I went to a party recently, and the host provided the food. At the end of the party, there was an awful lot left over, and my understanding is that most of it went to waste.

I had a thought when this was happening: if I was the host, why not keep track of how much food my guests actually ate, and try adjusting the amount of food at my next party to match?

The host was not a rationalist, as I suspect most hosts aren't, but upon researching the issue, it doesn't seem as if there's a widespread solution.

There are charities that focus on "recycling" food waste, and there are plenty of suggestions for how much food to bring to parties of various size, and yet I still have the experience of purchasing/preparing far too much food for parties, and almost every party I go to has far too much food available.

What exactly is going on, and how can it be made better? It seems to me as if this is a reasonably low-hanging fruit - getting people to properly estimate how much food people actually consume at parties in order to reduce food waste. It's the sort of calculation any restaurant with an all-you-can-eat buffet has clearly made in order to determine their price point.

Is this a publicity issue, that people don't realize they can optimize the amount of food they purchase and prepare?
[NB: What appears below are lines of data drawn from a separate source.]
DFT results

Compound	Symmetry	Method	Spectral width of the indefinite-permittivity range [eV]	Absorptive part ε<sub>2</sub> of the interband dielectric function averaged from 800 to 2500 nm
monoclinic MgAg<sub>4</sub>Ga<sub>3</sub>	C2/m	DFT-r2SCAN	0.00	44
orthorhombic Y<sub>3</sub>Mg<sub>2</sub>Ag<sub>3</sub>	Immm	DFT-r2SCAN	0.00	34
Sr4AgAu3	Pmm2	DFT-r2SCAN	0.00	23
BaPd2Sn	Pmmn	DFT-r2SCAN	1.37	19
tetragonal Sr<sub>2</sub>ScPd<sub>4</sub>Ge<sub>3</sub>	P-4m2	DFT-r2SCAN	0.00	34
Y6RhPd2	Immm	DFT-r2SCAN	0.00	37
orthorhombic CaMg<sub>7</sub>Ag<sub>5</sub>	Imm2	DFT-r2SCAN	0.00	46
orthorhombic Ba<sub>3</sub>Cu<sub>2</sub>Sn<sub>7</sub>	Cmmm	DFT-r2SCAN	0.00	43
LaYAu3	Cmcm	DFT-r2SCAN	0.00	42
tetragonal Zr<sub>2</sub>Co	I4/mcm	DFT-r2SCAN	0.00	54
orthorhombic PdInGa	Pnma	DFT-r2SCAN	0.00	56
hexagonal Sc<sub>6</sub>RhAl<sub>2</sub>	P-62m	DFT-r2SCAN	0.00	34
Sr2Pd4In3Sb	P-4m2	DFT-r2SCAN	0.00	41
orthorhombic In<sub>5</sub>Ga<sub>2</sub>Bi<sub>2</sub>	Cmce	r2SCAN+rVV10	0.00	101
CaCuAl4	Cmcm	DFT-r2SCAN	0.00	43
trigonal Zn<sub>7</sub>Ga<sub>4</sub>Al	P-3m1	DFT-r2SCAN	0.00	60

Or is it psychological, related to akrasia or a bias? I've been told that a host's greatest fear is that they run out of food, but why? Is the way to attack this problem through exposing that fear as unfounded?

This is one of the first external questions I've considered, since committing fully to instrumental rationality.

I'd like to hear everyone's thoughts on the matter.

Thanks.

TL;DR:

Why do people waste food at parties? Is this a solvable problem?

Comment author: Viliam 13 July 2016 07:58:13AM *  0 points [-]

why not keep track of how much food my guests actually ate, and try adjusting the amount of food at my next party to match?

I guess there is not a fixed amount of food brought per guest, but rather a random distribution. The host's goal is not to make sure that the average "food brought" equals the average "food desired", but rather that with, say, 95% probability the current "food brought" is at least 90% of "food desired" (feel free to change the numbers to fit your experience). Also, the host is hedging against the possibility that the few guests who usually come with hands full of food, suddenly can't come or for some random reason come empty-handed.

There are charities that focus on "recycling" food waste

I guess the best way to improve the world is to have a list of such charities in your neighborhood ready in a printed form, and give it to the host if they are interested.

Comment author: gjm 13 July 2016 09:56:16AM -2 points [-]

I agree with all that and would add:

  • "Too much food" is a much less fun-killing failure mode than "Not enough food".
  • You'd like guests to have a decent choice of things to eat even at the start when not so much has been brought and at the end when lots has been eaten. In particular, plenty of choice at the end of the party => lots of food left over.
  • At least some party food keeps well and serves nicely as snack food, so if you have too much you just eat it later. (Or maybe bring it to another party. Check those best-before dates!)
  • Having too much food kinda suggests "this person has lots of generous friends and/or limitless resources" whereas having too little kinda suggests "this person has no generous friends and is in financial trouble". Which message would you rather be sending to your party guests?
  • The wastage isn't super-expensive anyway. What fraction of your income do you spend on party food?